Constraint for Classification
SVM ensures that every data point is on the correct side of the margin. For a data point $x_i$ with a label $y_i \in {-1, 1}$, the constraint is:
$$ y_i \left( w \cdot x_i + b \right) \geq 1 $$
This means that points labeled $+1$ ($y_i = 1$) are on one side of the hyperplane, and points labeled $-1$ ($y_i = -1$) are on the other side.
Kernel when Things Go Non-linear
For non-linear problems, SVM applies a kernel function to transform the data into a higher-dimensional space where a hyperplane can separate them. For example, a simple kernel function might be:
$$ K(x_i, x_j) = \left( x_i \cdot x_j \right)^2 $$
Summary:
- The hyperplane is defined as $w \cdot x + b = 0$.
- All points satisfy the condition $y_i \left( w \cdot x_i + b \right) \geq 1$.
- The margin $\frac{2}{|w|}$ is maximized when training the model to obtain the best classification.
Implementation: Collect the Samples
In order to train the model, two distinct datasets were created: one representing leak acoustic signals and the other one without acoustic signals. Each dataset was composed of a 10-second spectrogram sample under the two scenarios.

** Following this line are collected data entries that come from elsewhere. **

Simulation summary

With PBEsol, we obtain for Mg$_{2}$Ag$_{2}$CO in R3m, rhombohedral (biaxially strained by +0.8% in the (0001) plane) a near-Fermi-level density of states (DOS, window half-width ≈ 0.2 eV) of 0.309 states/eV per atom, an E$_{strain}$ of 0.727 meV atom⁻¹ and a direction-averaged in-plane stress σ$_{ip}$ (positive for tension) of 0.955 GPa.
With LDA, we obtain for CsRb3I2Br2 in I4/mmm a bulk modulus K of 16 GPa.
Calculations on shandite-type Sn$_{2}$Ni$_{3}$S$_{2}$ (+1% biaxial strain in (10$\bar{1}$0), no Poisson relaxation) with PBEsol yield a near-Fermi-level density of states (DOS, window half-width ≈ 0.2 eV) of 0.523 states/eV per atom, an E$_{strain}$ of 1.982 meV atom⁻¹ and a direction-averaged in-plane stress σ$_{ip}$ (positive for tension) of 2.028 GPa.
Calculations on WCrN$_{2}$ in Imm2, orthorhombic with LAK yield a calculated E$_{gap}$ of 0.0 eV.
With PBEsol, we obtain for YGe2NbO8 in I-4 (+2% uniaxial strain along [100], other dimensions held) an E$_{strain}$ of 4.427 meV atom⁻¹ and a uniaxial stress (tension positive) of 7.206 GPa.
Calculations on Ta$_{2}$CuAgO$_{6}$ in R32, rhombohedral (uniaxial [0001] strain of -0.5%) with PBEsol yield a unit-cell edge length a of 5.324 angstrom, a c-axis lattice parameter of 13.99 angstrom, a density of 9.131 g cm⁻³, a ⟨d$_{NN}$⟩ of 2.025 angstrom, a d$_{min}$(Ag–first shell) of 2.260 angstrom and a first-shell Ag bond distance (max.) of 2.260 angstrom.
Calculations on MnZnSeTe in R$\bar{3}$m, rhombohedral (spins antiparallel between neighbouring (0001) planes) with PBEsol (remark: doubtful) yield an average volume per atom of 21 Å^3/atom.
With BLYP+D3(BJ), we obtain for Sr6CGeO2 in Imm2 an electron effective mass m* of 0.26 m_e.
Calculations on NiFe in R-3m (-2% uniaxial strain along [11-20]) with PBEsol yield an average volume per atom of 11 Å^3/atom. Experiment gives unstrained NiFe (P4/mmm) a volume of 11.49 Å³/atom (diffraction).
With rev-vdW-DF2, we obtain for SnMoS$_{2}$Te$_{2}$ in P$\bar{6}$m2, hexagonal a unit-cell edge length a of 3.582 angstrom, a c-axis lattice parameter of 12.75 angstrom, a density of 6.256 g cm⁻³, a ⟨d$_{NN}$⟩ of 2.687 angstrom, a d$_{min}$(Mo–first shell) of 2.739 angstrom and a first-shell Mo bond distance (max.) of 2.739 angstrom.
Calculations on ScLuSi$_{2}$O$_{7}$ in C2, monoclinic with r2SCAN (remark: doubtful: it includes the strain energy of another functional's geometry) yield a ΔE$_{f}$ of -3.5 eV per atom.
With PBEsol, we obtain for TiSrO$_{3}$ in R3m, rhombohedral (remark: doubtful: the cell is unstable against strain in DFT) a modulus of rigidity (Hill average) of 82.34 GPa, a polycrystalline Young's modulus (Hill) of 211.7 GPa, an elastic stiffness coefficient c$_{11}$ of 311.0 GPa, an elastic stiffness coefficient c$_{12}$ of 108.5 GPa, an elastic stiffness coefficient c$_{13}$ of 87.49 GPa and an elastic stiffness coefficient c$_{33}$ of 292.9 GPa. Experiment gives TiSrO3 (Pm-3m) a Young's modulus of 267 GPa. Experiment gives TiSrO3 (perovskite, Pm-3m) a shear modulus of 117 GPa (isotropic aggregate).
Calculations on orthorhombic CuTe with r2SCAN+D3(BJ) yield an average volume per atom of 22 Å^3/atom. In experiments on it, the volume is 22.45 Å³/atom (diffraction).
With PBEsol, we obtain for Na2Zn2SiSe in P4mm (+3% biaxial strain in the (001) plane) a unit-cell edge length a of 4.285 angstrom, a c-axis lattice parameter of 6.927 angstrom, a density of 3.706 g cm⁻³, a ⟨d$_{NN}$⟩ of 2.695 angstrom, a d$_{min}$(Se–first shell) of 2.788 angstrom and a first-shell Se bond distance (max.) of 3.125 angstrom.
Calculations on ordered Cd$_{0.4}$Hg$_{0.6}$Se$_{0.4}$Te$_{0.6}$ in Imm2, orthorhombic (biaxially strained by +3% in the (001) plane) with PBEsol yield an E$_{strain}$ of 6.606 meV atom⁻¹ and a direction-averaged in-plane stress σ$_{ip}$ (positive for tension) of 1.110 GPa.
Calculations on Ga2AsSb in Pmc21 (+1% uniaxial strain along [100]) with PBE yield a unit-cell edge length a of 4.265 angstrom, a cell length b of 7.279 angstrom, a c-axis lattice parameter of 6.941 angstrom, a density of 5.181 g cm⁻³, a ⟨d$_{NN}$⟩ of 2.548 angstrom and a d$_{min}$(As–first shell) of 2.494 angstrom.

The data was collected using a serial connection to a WAL Node, and the raw FFT data was saved into CSV files.
Once the data was collected, it was displayed in a friendly spectrogram manner as follows to check for data integrity:
No Leak 10s Spectrogram Dataset
Leak 10s Spectrogram Dataset
Training the Model
A Support Vector Machine (SVM) was implemented to classify audio data into two categories: “Leak” and “No Leak”. After collecting the data, it was loaded, labeled, and combined for later processing.
The combined dataset was split into training and testing sets to evaluate the model’s performance. Features were standardized using a StandardScaler to ensure that all features contributed equally to the model. An SVM classifier with a linear kernel was trained on the training data.

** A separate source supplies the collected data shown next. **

First-principles data

When HfTiMo2O10 [P-1] (+1.6% uniaxial strain along [001]) is calculated with r2SCAN+rVV10, the average electron effective mass is 1.19 m_0.
When MgZn6S6Se [R3m, #160] (at 1 GPa) is calculated with PBEsol, the average electron effective mass is 0.17 m_0.
When SrCuSeF [P4/nmm, #129] is calculated with PBEsol+D3(BJ), the average electron effective mass is 0.26 m_0.
When C6N6O3 [P2_1, #4] is calculated with BEEF-vdW, the average electron effective mass is 2.67 m_0.
We ran rev-vdW-DF2 on 2H-WSe2 [P6_3/mmc, #194] (+1.12% shear strain between [11-20] and [1-100]) (remark: doubtful) and found that its average electron effective mass is 0.48 m_0.
When ordered AuInS1.5Te0.5 [C2, #5] is calculated with PBEsol (remark: doubtful), the average electron effective mass is 0.31 m_0.
When LiZrIrSn [F-43m, #216] is calculated with LDA, the average electron effective mass is 0.52 m_0.
We ran r2SCAN on ordered RbTe0.5Se0.5S2 [P1, #1] (+2.4% uniaxial strain along [001]) (remark: doubtful) and found that its average electron effective mass is 0.78 m_0.
We ran r2SCAN+D3(BJ)-ATM on C6H6I2N2O [P-1, #2] and found that its average electron effective mass is 2.63 m_0.
When Ga7AlTe2Se6 [P3m1] is calculated with r2SCAN+D3(BJ), the average electron effective mass is 0.44 m_0.
When PbMg2SeTe2 [Cm, #8] (on the lattice of PbCd2SeTe2) is calculated with r2SCAN, the average electron effective mass is 0.67 m_0.
We ran HSE06+D3 on AgNCO [Cmcm] (at 8 GPa) and found that its average electron effective mass is 0.56 m_0.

After training, predictions were made on the test set, and the classifier’s performance was evaluated using the following classification report and confusion matrix:
| Class | Precision | Recall | F1-Score | Support |
|---|---|---|---|---|
| 0 | 1.00 | 1.00 | 1.00 | 7 |
| 1 | 1.00 | 1.00 | 1.00 | 7 |
| Accuracy | 1.00 | 14 | ||
| Macro Avg | 1.00 | 1.00 | 1.00 | 14 |
| Weighted Avg | 1.00 | 1.00 | 1.00 | 14 |
Classification Report
The classification report shows very good precision, recall, and F1-score for both classes, indicating that the model correctly identified all instances of “Leak” and “No Leak” in the test set. This demonstrates that the model is highly accurate and performs well on the dataset.

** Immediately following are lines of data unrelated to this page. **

Simulation summary

At the transition-state theory on r²SCAN+rVV10 level, the reaction Si-H* + Si3H8 → Si-SiH2(SiH3)* + SiH4 on H-passivated Si(100)-2×1 with each dimer atom bonded to one H (supercell area 1.18 nm², p_gas = 10 Pa) (remark: this method missed its lab check on sticking probabilities; with estimated vibrations) shows a log10(A / s⁻¹) for the reaction from the adsorbed state at 250 °C of 11.9 and a log10 of the first-order rate constant for reaction of the adsorbed species, in s⁻¹, at 250 °C of -9.0.
According to transition-state theory on r²SCAN+rVV10, the reaction [C6H5S]* + MoCl5 → Cl* + [C6H5S]MoCl4* at a full inhibitor layer of benzenethiol (bound by PhSH → C6H5S* + ½ H2; 2.8 per nm²) on bare TiN(100) surface (supercell area 1.78 nm², p_gas = 10 Pa) (remark: not checked against measurements; from a constrained structure, not a true saddle; the top lies beyond the product, and no barrier on the way was located; with estimated vibrations) has a log10(A / s⁻¹) for the reaction from the adsorbed state at 400 °C of 13.2.
According to transition-state theory on r²SCAN+rVV10, the reaction N-H* + Ru(C6H6)(chd) → N-Ru(chd)(C6H6·H)* (Ru(C6H6)(chd) = (benzene)(1,3-cyclohexadiene)ruthenium) on AlN(0001) with 3/4 ML NH2 and 1/4 ML NH3 on the top-layer Al atoms (supercell area 1.00 nm², p_gas = 10 Pa) (remark: this method missed its lab check on sticking probabilities; a higher saddle may lie on the way; a lower path may exist; the polar slab has an unscreened field; with estimated vibrations) has a log10(A / s⁻¹) for the reaction from the adsorbed state at 250 °C of 11.7 and a log10 of the first-order rate constant for reaction of the adsorbed species, in s⁻¹, at 250 °C of -20.7.
According to transition-state theory on r²SCAN+rVV10, the reaction [C2H3O2]* + Hf(MeCp)2Me2 → Me* + [C2H3O2]Hf(MeCp)2Me* (Hf(MeCp)2Me2 = dimethylbis(methylcyclopentadienyl)hafnium) at a full inhibitor layer of acetic acid (bound by AcOH + OH* → C2H3O2* + H2O; 6.7 per nm²), less one molecule per cell, on amorphous HfO2 surface bearing 6.7 OH groups per nm² (supercell area 1.19 nm², p_gas = 10 Pa) (remark: not checked against measurements; one patch of a glass that a learned potential made; with estimated vibrations) has a log10(A / s⁻¹) for the reaction from the adsorbed state at 250 °C of 12.4 and a log10 of the first-order rate constant for reaction of the adsorbed species, in s⁻¹, at 250 °C of -3.9.
According to transition-state theory on r²SCAN+rVV10, the reaction N-[C4H8O]* + Ru(EtCp)2 → N-Ru(EtCp)* + [C4H8O]EtCp* (Ru(EtCp)2 = bis(ethylcyclopentadienyl)ruthenium) at a full inhibitor layer of butanal (bound by butanal → C4H8O*; 0.9 per nm²) on NH2/NH-terminated amorphous Si3N4 (4.3 NH2/nm², 4.3 NH/nm²) (supercell area 1.16 nm², p_gas = 10 Pa) (remark: not checked against measurements; a structure isn't fully relaxed; from a constrained structure, not a true saddle; its edge-sharing tetrahedra may be unusually reactive; one patch of a glass that a learned potential made; the slab has a lower form; with estimated vibrations) has a log10(A / s⁻¹) for the reaction from the adsorbed state at 250 °C of 12.9 and a log10 of the first-order rate constant for reaction of the adsorbed species, in s⁻¹, at 250 °C of -43.8.
At the transition-state theory on r²SCAN+rVV10 level, the reaction [C5H4N]* + Hf(OtBu)4 → OtBu* + [C5H4N]Hf(OtBu)3* (Hf(OtBu)4 = tetrakis(tert-butoxo)hafnium) at a full inhibitor layer of pyridine (bound by pyridine → C5H4N* + ½ H2; 4.7 per nm²), less one molecule per cell, on bare W(110) (1.48 nm² cell, gas at 10 Pa) (remark: not checked against measurements; from a constrained structure, not a true saddle; with estimated vibrations) shows a log10(A / s⁻¹) for the reaction from the adsorbed state at 250 °C of 9.7 and a log10 of the first-order rate constant for reaction of the adsorbed species, in s⁻¹, at 250 °C of -25.9.
At the transition-state theory on r²SCAN+rVV10 level, the reaction [C5H7O2]* + MoCl5 → Cl* + [C5H7O2]MoCl4* at a full inhibitor layer of acetylacetone (enol) (bound by Hacac → C5H7O2* + ½ H2; 2.7 per nm²) on bare Co(0001) (1.47 nm² cell, gas at 10 Pa) (remark: not checked against measurements; each molecule is taken to wait as the bound ion; from a constrained structure, not a true saddle; the adsorbed precursor is ionized, so this holds only at about one per cell; the rate leaves out the wait in a deeper state, so may be far too fast; the top may be a constrained point on the way into the layer; with estimated vibrations) shows a log10(A / s⁻¹) for the reaction from the adsorbed state at 400 °C of 12.5 and a log10 of the first-order rate constant for reaction of the adsorbed species, in s⁻¹, at 400 °C of -0.1.
At the transition-state theory on r²SCAN+rVV10 level, the reaction Ru(tmm)(CO)3 → Ru(tmm)(CO)2* + CO (Ru(tmm)(CO)3 = tricarbonyl(trimethylenemethane)ruthenium) at a full inhibitor layer of acetic acid (bound by AcOH + OH* → C2H3O2* + H2O; 5.4 per nm²) on amorphous Al2O3 surface bearing 7.2 OH groups per nm² (supercell area 1.11 nm², p_gas = 10 Pa) (remark: not checked against measurements; a higher saddle may lie on the way; a surface atom is drawn up, over an unknown barrier; an unconfirmed saddle; one patch of a glass that a learned potential made; the reference layer relaxed to a lower form; the slab has a lower form; with estimated vibrations) shows a log10(A / s⁻¹) for the reaction from the adsorbed state at 250 °C of 13.4 and a log10 of the first-order rate constant for reaction of the adsorbed species, in s⁻¹, at 250 °C of -15.9.
At the transition-state theory on r²SCAN+rVV10 level, the reaction O-H* + Hf(MeCp)2Me2 → O-Hf(MeCp)2Me* + CH4 (Hf(MeCp)2Me2 = dimethylbis(methylcyclopentadienyl)hafnium) at a full inhibitor layer of acetic acid (bound by AcOH + OH* → C2H3O2* + H2O; 3.4 per nm²) on amorphous SiO2 surface bearing 4.1 OH groups per nm² (supercell area 1.45 nm², p_gas = 10 Pa) (remark: not checked against measurements; one patch of a glass that a learned potential made; the slab has a lower form; with estimated vibrations) shows a log10(A / s⁻¹) for the reaction from the adsorbed state at 250 °C of 12.3 and a log10 of the first-order rate constant for reaction of the adsorbed species, in s⁻¹, at 250 °C of -2.6.
At the transition-state theory on r²SCAN+rVV10 level, the reaction MoO2Cl2 → MoO2Cl2* (between the inhibitors) at a full inhibitor layer of pivalic acid (bound by tBuCOOH → C5H9O* + O* + ½ H2; 2.6 per nm²) on bare Mo(110) (1.54 nm² cell, gas at 10 Pa) (remark: not checked against measurements; from a constrained structure, not a true saddle; the inhibitors move aside, over an unknown barrier; the top may be a constrained point on the way into the layer; with estimated vibrations) shows a log10(A / s⁻¹) for the reaction from the adsorbed state at 400 °C of 12.2 and a log10 of the first-order rate constant for reaction of the adsorbed species, in s⁻¹, at 400 °C of 9.6.
At the transition-state theory on r²SCAN+rVV10 level, the reaction Hf(NMe2)4 → C8H23HfN4* + H* (by C-H scission; Hf(NMe2)4 = tetrakis(dimethylamido)hafnium) at a full inhibitor layer of 1,2,4-triazole (bound by triazole → C2H3N3*; 3.8 per nm²), less one molecule per cell, on pristine Ru(0001) (supercell area 1.57 nm², p_gas = 10 Pa) (remark: not checked against measurements; an unconfirmed saddle; with estimated vibrations) shows a log10(A / s⁻¹) for the reaction from the adsorbed state at 250 °C of 8.6 and a log10 of the first-order rate constant for reaction of the adsorbed species, in s⁻¹, at 250 °C of 6.4.
At the transition-state theory on r²SCAN+rVV10 level, the reaction Mo(MeCp)(CO)2(NO) → Mo(MeCp)(CO)2* + NO* (Mo(MeCp)(CO)2(NO) = dicarbonyl(methylcyclopentadienyl)(nitrosyl)molybdenum) on pristine Pt(111) (supercell area 1.07 nm², p_gas = 10 Pa) (remark: this method missed its lab check on sticking probabilities; its electronic state is in doubt) shows a log10(A / s⁻¹) for the reaction from the adsorbed state at 250 °C of 12.5 and a log10 of the first-order rate constant for reaction of the adsorbed species, in s⁻¹, at 250 °C of 11.7.
According to transition-state theory on r²SCAN+rVV10, the reaction N-H* + PH2(tBu) → N-PH2* + isobutane (PH2(tBu) = (tert-butyl)phosphine) on amorphous Si2N2O with 1.7 NH2, 3.4 OH and 3.4 NH per nm² (1.18 nm² cell, gas at 10 Pa) (remark: this method missed its lab check on sticking probabilities; its edge-sharing tetrahedra may be unusually reactive; one patch of a glass that a learned potential made; the slab has a lower form; with estimated vibrations) has a log10(A / s⁻¹) for the reaction from the adsorbed state at 250 °C of 11.5 and a log10 of the first-order rate constant for reaction of the adsorbed species, in s⁻¹, at 250 °C of -18.5.
According to transition-state theory on r²SCAN+rVV10, the reaction [C5H9O2]* + Ru(tmm)(CO)3 → [C5H9O2]Ru(tmm)(CO)2* + CO (Ru(tmm)(CO)3 = tricarbonyl(trimethylenemethane)ruthenium) at a full inhibitor layer of pivalic acid (bound by tBuCOOH → C5H9O2* + ½ H2; 3.4 per nm²) on pristine Cu(111) (supercell area 1.48 nm², p_gas = 10 Pa) (remark: not checked against measurements; a higher saddle may lie on the way; an unconfirmed saddle; with estimated vibrations) has a log10(A / s⁻¹) for the reaction from the adsorbed state at 250 °C of 13.0 and a log10 of the first-order rate constant for reaction of the adsorbed species, in s⁻¹, at 250 °C of -12.7.
At the transition-state theory on r²SCAN+rVV10 level, the reaction Hf(OiPr)4 → Hf(OiPr)3* + OiPr* (Hf(OiPr)4 = tetraisopropoxohafnium) on wurtzite CoO(0001) with 5.7 bridging OH per nm² (a model of cobalt's native oxide) (1.40 nm² cell, gas at 10 Pa) (remark: this method missed its lab check on sticking probabilities; includes a rearrangement of the surface; the saddle may be that of another motion; with estimated vibrations) shows a log10(A / s⁻¹) for the reaction from the adsorbed state at 250 °C of 13.1 and a log10 of the first-order rate constant for reaction of the adsorbed species, in s⁻¹, at 250 °C of 2.2.
At the transition-state theory on r²SCAN+rVV10 level, the reaction O-H* + MoCl5 → O-MoCl4* + HCl at a full inhibitor layer of butylphosphonic acid (bound by BuPO3H2 + OH* → PC4H10O3* + H2O; 3.4 per nm²), less one molecule per cell, on amorphous TiO2 with 4.1 OH per nm² (1.46 nm² cell, gas at 10 Pa) (remark: not checked against measurements; from a constrained structure, not a true saddle; one patch of a glass that a learned potential made; the reference layer relaxed to a lower form; with estimated vibrations) shows a log10(A / s⁻¹) for the reaction from the adsorbed state at 400 °C of 13.2 and a log10 of the first-order rate constant for reaction of the adsorbed species, in s⁻¹, at 400 °C of -0.4.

Confusion Matrix of the Trained SVM Model
Testing the Model
Left: Testing Script | Right: Audacity with Leak Audio
The model performs very well; it detects leaks even with very low amplitudes.
Analytical Part
This course was a very valuable and enjoyable experience. From the start the content was well-organized and made the complex topics easy to understand, I found the practical labs on Jupyter Notebooks very interesting, well-structured and this helkped me quickly learn new concepts. Learning how to optimize AI models to run on microcontrollers was particularly useful because we wanted to implement the same edge machine learning principles to our water leak detection inovative project. The only small regret is that we didn’t had the time to integrate and test the pruned/compressed model onto the development board during the labs. However, I plan to try it on my own as I have AI development board (Luckfox Pico Mini) from previous projects.
Overall, this course was very valuable. It gave me new skills, new interests, and the keys to apply machine learning techniques to personnal projects. I will keep learning and working on more projects in this field in the future.